*TEXT FOR ANALYSIS*:
★ ★ ★
Or perhaps it was at the age of seven when I was at play date with my bestie Claire and she showed me her new toy. It was plastic, pink, and I wanted it. It was an Easy-to-Sew! I was a jealous little girl and Claire already had an Easy-to-Bake so, naturally, I hated her a little bit.
Fortunately, Christmas rolled along and so did an Easy-to-Sew of my own. This was good news. I could now stop secretly hating Claire and start making things of my own. The first thing I made was a periwinkle dress with bright pink thread and “flower” detailing for my Groovy Girl, Josie Junkins who, according to me and my sister’s imaginations, was a Jewish rockstar in the band, Josie and the Pussycats and her dad, Jolly Junkins, owned candyland for all the other Groovy Girls to enjoy, including Celicia Sil whose mom was the president of Alaska!
Needless to say, growing up, I always had a passion for arts and creativity. As my grade 3 journal exclaimed, “My favourite subject is arts and crafts. I like it because artsy and craftsy.” The same journal also produced the question from my teacher, “Where do you see yourself in twenty years? What will you be doing?” My response at age 7? “I will be a fashion designer in New York.” Isn’t that crazy? Okay, that didn’t actually happen… But it’s not a far stretch from my original answer, “In twenty years, I would be living in Arkansas. I would. I don’t know what I would be doing…”
Anyway. Just like my dreams and visions have clearly evolved over the years, so has my style. From my mother’s favourite choice of “all-black baby depression,” to “La Senza girl or the nude,” to “Neutrals go with everything!” to the eventual, “Every colour and every pattern and every texture and everything in between goes with everything” of today, I would definitely say that my style has developed and changed as much as I have.
Personally, I believe that fashion is a beautiful form of self-expression. As unfortunate as it is, we all do it: judge others simply by how they appear. It’s awful and it shouldn’t be done yet, we all do it. When I see “Hollister” plastered over your chest, I will label you as a conformist until I know you better. And I’m sorry.
Of course, I’m not one to judge. My shopping buddies include old ladies and teen moms and the occasional hipster at Value Village and my mantra is essentially, “if it’s weird and cheap… buy it!” I don’t know what people think when they see my colourful legs or ridiculous shoulder pads, but my parents’ reactions are generally a good example. I am constantly greeted with a once-over from my own mother and the classic “I think I’m so funny” mom smirk as she says, “Oh, yes… You know, your grandma had a shirt just like that when I was growing up! Ha-ha-ha. I mean it as a good thing.” Or my dad, who does his usual WWSACS? What would Stacy and Clinton say? This is a reference to the show, “What not to Wear.”
Regardless, I’ve grown into having a unique style and I hope it reflects my individuality and creativity. Furthermore, I’ve grown – as much as I HATE this phrase – to have a “passion for fashion.” I absolute love this medium with all my heart and it’s painful to see it treated as frivolous and ignorant. Agreed, fashion is not changing the world, saving lives, or promoting particularly good values. Agreed, it’s not conventional, stable, or “smart.” But I see it as an art form; it’s beautiful, wearable art. Fashion isn’t the generic clothing you see at the mall. Fashion is about colours, and patterns, and shapes, and textures, and creation, and individuality. It’s about beautifying the world through creativity and passion.
★ ★ ★
*EXERCISE INSTRUCTIONS*: Using the text on the writer's passion for fashion, explain in one to three sentences why the writer "hated her a little bit" when speaking of Claire.

*AVAILABLE DATA*:
★ ★ ★
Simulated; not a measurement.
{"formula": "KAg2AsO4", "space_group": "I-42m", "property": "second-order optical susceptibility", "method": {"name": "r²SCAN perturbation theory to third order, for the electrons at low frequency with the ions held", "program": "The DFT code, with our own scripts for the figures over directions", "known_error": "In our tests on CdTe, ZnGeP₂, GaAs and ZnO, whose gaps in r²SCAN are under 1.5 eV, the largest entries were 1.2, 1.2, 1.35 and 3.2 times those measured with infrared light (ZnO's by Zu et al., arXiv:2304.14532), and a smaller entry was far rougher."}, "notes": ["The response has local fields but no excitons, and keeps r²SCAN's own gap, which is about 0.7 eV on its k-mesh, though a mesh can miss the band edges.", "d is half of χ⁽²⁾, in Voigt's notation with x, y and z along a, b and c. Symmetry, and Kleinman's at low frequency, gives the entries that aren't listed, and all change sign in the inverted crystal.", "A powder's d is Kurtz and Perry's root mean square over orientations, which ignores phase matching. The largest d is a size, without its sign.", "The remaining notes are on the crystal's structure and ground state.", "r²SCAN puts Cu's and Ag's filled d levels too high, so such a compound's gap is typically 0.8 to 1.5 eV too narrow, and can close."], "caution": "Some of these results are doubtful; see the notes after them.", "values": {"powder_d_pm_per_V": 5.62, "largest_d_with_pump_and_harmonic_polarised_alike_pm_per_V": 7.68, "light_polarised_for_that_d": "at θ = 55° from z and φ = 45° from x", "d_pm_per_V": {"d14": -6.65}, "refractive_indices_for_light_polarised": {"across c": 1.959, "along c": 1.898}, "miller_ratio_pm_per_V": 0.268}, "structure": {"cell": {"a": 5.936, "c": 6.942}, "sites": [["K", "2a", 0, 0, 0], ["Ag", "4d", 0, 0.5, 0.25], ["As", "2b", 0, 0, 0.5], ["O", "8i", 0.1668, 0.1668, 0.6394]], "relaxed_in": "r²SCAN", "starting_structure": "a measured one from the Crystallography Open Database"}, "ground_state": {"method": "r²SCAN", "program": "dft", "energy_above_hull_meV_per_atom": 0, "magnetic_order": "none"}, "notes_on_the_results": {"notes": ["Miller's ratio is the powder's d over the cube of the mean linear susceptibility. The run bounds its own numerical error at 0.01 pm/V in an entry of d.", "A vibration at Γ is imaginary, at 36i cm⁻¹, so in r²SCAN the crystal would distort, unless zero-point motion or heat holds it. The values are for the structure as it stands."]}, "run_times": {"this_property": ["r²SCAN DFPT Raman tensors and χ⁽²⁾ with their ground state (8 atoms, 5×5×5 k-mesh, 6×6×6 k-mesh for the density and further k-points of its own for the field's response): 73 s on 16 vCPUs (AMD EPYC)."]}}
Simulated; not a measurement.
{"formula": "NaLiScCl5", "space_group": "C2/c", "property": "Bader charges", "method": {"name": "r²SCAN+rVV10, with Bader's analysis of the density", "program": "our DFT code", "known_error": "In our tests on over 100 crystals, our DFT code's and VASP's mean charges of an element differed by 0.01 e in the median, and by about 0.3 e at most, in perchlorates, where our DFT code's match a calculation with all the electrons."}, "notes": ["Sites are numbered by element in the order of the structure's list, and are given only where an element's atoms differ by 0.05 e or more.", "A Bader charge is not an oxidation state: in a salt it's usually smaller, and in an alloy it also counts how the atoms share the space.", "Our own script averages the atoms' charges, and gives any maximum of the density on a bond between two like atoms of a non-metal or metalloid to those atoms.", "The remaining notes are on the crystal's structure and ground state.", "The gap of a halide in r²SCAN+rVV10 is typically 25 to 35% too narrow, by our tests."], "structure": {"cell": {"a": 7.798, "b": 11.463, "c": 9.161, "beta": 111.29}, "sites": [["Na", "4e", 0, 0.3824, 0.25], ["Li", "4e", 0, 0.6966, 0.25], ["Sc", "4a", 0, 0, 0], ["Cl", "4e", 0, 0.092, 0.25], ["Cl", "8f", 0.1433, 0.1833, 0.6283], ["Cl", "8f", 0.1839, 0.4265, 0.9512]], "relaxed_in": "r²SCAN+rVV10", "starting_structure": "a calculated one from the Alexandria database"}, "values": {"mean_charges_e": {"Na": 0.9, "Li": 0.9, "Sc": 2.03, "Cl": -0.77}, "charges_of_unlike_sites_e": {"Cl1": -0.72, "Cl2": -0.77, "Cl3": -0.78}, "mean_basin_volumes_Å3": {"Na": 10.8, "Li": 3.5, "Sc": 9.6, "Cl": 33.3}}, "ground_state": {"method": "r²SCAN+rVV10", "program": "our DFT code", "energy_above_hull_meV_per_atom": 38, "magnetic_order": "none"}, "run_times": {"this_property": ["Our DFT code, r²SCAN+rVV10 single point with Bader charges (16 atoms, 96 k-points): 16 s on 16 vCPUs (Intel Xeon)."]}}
★ ★ ★
*EXPECTED ANSWER*: The writer was jealous: Claire had a new Easy-to-Sew, a plastic, pink toy that the writer wanted, and she already had an Easy-to-Bake as well.